Garden Sun Simulation
A browser sim of sunlight on a model of a real garden — scrub the time of day, or aggregate a whole season into a sun-hours heatmap to find the sunniest spots before planting.
Problem
Before you plant anything, you want to know where the sun actually falls — and that's surprisingly hard to eyeball, because it changes hour to hour and month to month as buildings, fences, and trees throw shadows that move. I wanted a tool where you lay out a real garden as a grid of tiles, drop in the things that block light, and then see the sun: scrub the time of day to watch shadows sweep across the plot, or aggregate an entire season into a sun-hours heatmap that tells you the sunniest and shadiest spots at a glance. The interesting engineering problem underneath was keeping a real-time 3D simulation responsive while it does a genuinely heavy amount of solar math.

Approach
The architecture is a pure simulation core behind ports, with swappable
adapters at the edges. The core — the garden model, the tiles, the
shadow-and-sun-hours math — has no DOM or engine dependencies and is headlessly
testable in plain Vitest. The adapters plug into the ports: a Three.js
orthographic renderer for the isometric view, a SunCalc-backed provider for
real solar positions at a given latitude and date, and a Web Worker for the
expensive seasonal aggregation. The domain language and the decisions behind the
seams are written down in the repo's CONTEXT.md and docs/adr/.
- Two views of the same model. An instantaneous mode (scrub time, watch one moment) and an aggregated mode (sum sun-hours over a season into a heatmap) read from the same core — the renderer just visualizes whatever the core computes.
- The heavy math runs off the main thread. Aggregating a season across thousands of tiles is the bottleneck, so it lives in a Web Worker and never blocks the interaction.
Result
The app holds 60fps at its design ceiling — a ~100×100, 10,000-tile garden —
both while scrubbing the time of day and while a season's heatmap computes.
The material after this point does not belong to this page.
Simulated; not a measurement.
{"formula": "C9H12O3S", "space_group": "P2_1", "property": "band gap", "method": {"name": "HSE06, without phonons or spin–orbit coupling, but for the values that name the coupling", "program": "dft", "known_error": "In our tests on crystals of molecules or rare-gas atoms, HSE06's gap was 2 to 4.6 eV narrower than our G₀W₀'s and 3.8 narrower than one measured band gap, though 0.3 above one edge of absorption."}, "notes": ["HSE06's band edges were sought on its k-mesh, at points where the ground state's bands lie at or near their edges, and where its own levels pointed to a narrower gap. So a place that symmetry doesn't fix is usually taken from those bands, and is only rough.", "Coordinates of k are in the reciprocal axes of the conventional cell."], "structure": {"cell": {"a": 7.532, "b": 5.346, "c": 11.375, "beta": 91.19}, "sites": [["C", "2a", 0.0237, -0.006, 0.1464], ["C", "2a", 0.0309, 0.122, 0.7144], ["C", "2a", 0.0504, 0.5, 0.3833], ["C", "2a", 0.0569, 0.8342, 0.2527], ["C", "2a", 0.174, 0.4867, 0.8861], ["C", "2a", 0.2005, 0.6182, 0.4248], ["C", "2a", 0.3175, 0.5441, 0.526], ["C", "2a", 0.4519, 0.6882, 0.8722], ["C", "2a", 0.4711, 0.4051, 0.1936], ["H", "2a", 0.0023, 0.329, 0.4224], ["H", "2a", 0.0582, 0.1892, 0.1655], ["H", "2a", 0.1477, 0.0521, 0.7606], ["H", "2a", 0.1509, 0.0481, 0.003], ["H", "2a", 0.2824, 0.3559, 0.5546], ["H", "2a", 0.3025, 0.6685, 0.6016], ["H", "2a", 0.3329, 0.4327, 0.1658], ["H", "2a", 0.4577, 0.546, 0.5031], ["H", "2a", 0.4564, 0.717, 0.967], ["H", "2a", 0.4572, 0.0773, 0.8255], ["H", "2a", 0.475, 0.3727, 0.2883], ["H", "2a", 0.4823, 0.0117, 0.1475], ["O", "2a", 0.124, 0.9025, 0.0519], ["O", "2a", 0.2417, 0.3287, 0.9496], ["O", "2a", 0.2648, 0.6686, 0.8363], ["S", "2a", 0.24, 0.8836, 0.3435]], "relaxed_in": "r²SCAN+rVV10", "starting_structure": "a measured one from the Crystallography Open Database"}, "values": {"band_gap_eV": 4.68, "gap_type": "indirect", "valence_top_at": "near k = (0, 0.33, 0)", "conduction_bottom_at": "zone-boundary point k = (0.5, 0, 0)", "least_direct_gap_eV": 4.77, "least_direct_gap_at": "zone-boundary point k = (0.5, 0, 0)", "band_gap_with_spin_orbit_eV": 4.68}, "ground_state": {"method": "r²SCAN+rVV10", "program": "dft", "energy_above_hull_meV_per_atom": 171, "band_gap_eV": 3.86, "magnetic_order": "none"}, "notes_on_the_results": {"notes": ["Spin–orbit coupling doesn't change the gap in r²SCAN on this structure, and so is taken not to change HSE06's."]}, "run_times": {"this_property": ["HSE06 single point with band energies (50 atoms, 18 k-points, bands at 6 k-points): 32 s on 16 vCPUs (AMD EPYC).", "r²SCAN single point, 2 runs (50 atoms): 7 s (24 k-points) and 22 s (105 k-points) on 16 vCPUs (AMD EPYC).", "r²SCAN single point with band energies, 2 runs (50 atoms, 24 k-points): 11 s (bands at 14 k-points) and 29 s (bands at 74 k-points) on 16 vCPUs (AMD EPYC).", "r²SCAN+SOC single point with band energies (50 atoms, 24 k-points, with a search for the band edges over many further k-points): 1.7 min on 16 vCPUs (AMD EPYC).", "Together these used 54 vCPU-minutes.", "Of these, the runs added for a study of the band edges with spin–orbit coupling (methods run: r²SCAN, r²SCAN+SOC) used 46 vCPU-minutes.", "A calculation may also rest on runs that weren't added for it."]}}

Getting there meant clearing two specific bottlenecks: moving the seasonal
aggregation off the main thread into the Web Worker, and switching the tile grid
from one mesh per tile to a single InstancedMesh. The ports-and-adapters split
paid off twice — the solar math is verified headlessly without spinning up a
renderer, and the whole performance story (prior state, diagrams, the actual
fixes) is documented because the bottlenecks lived in identifiable, swappable
pieces rather than smeared across the render loop.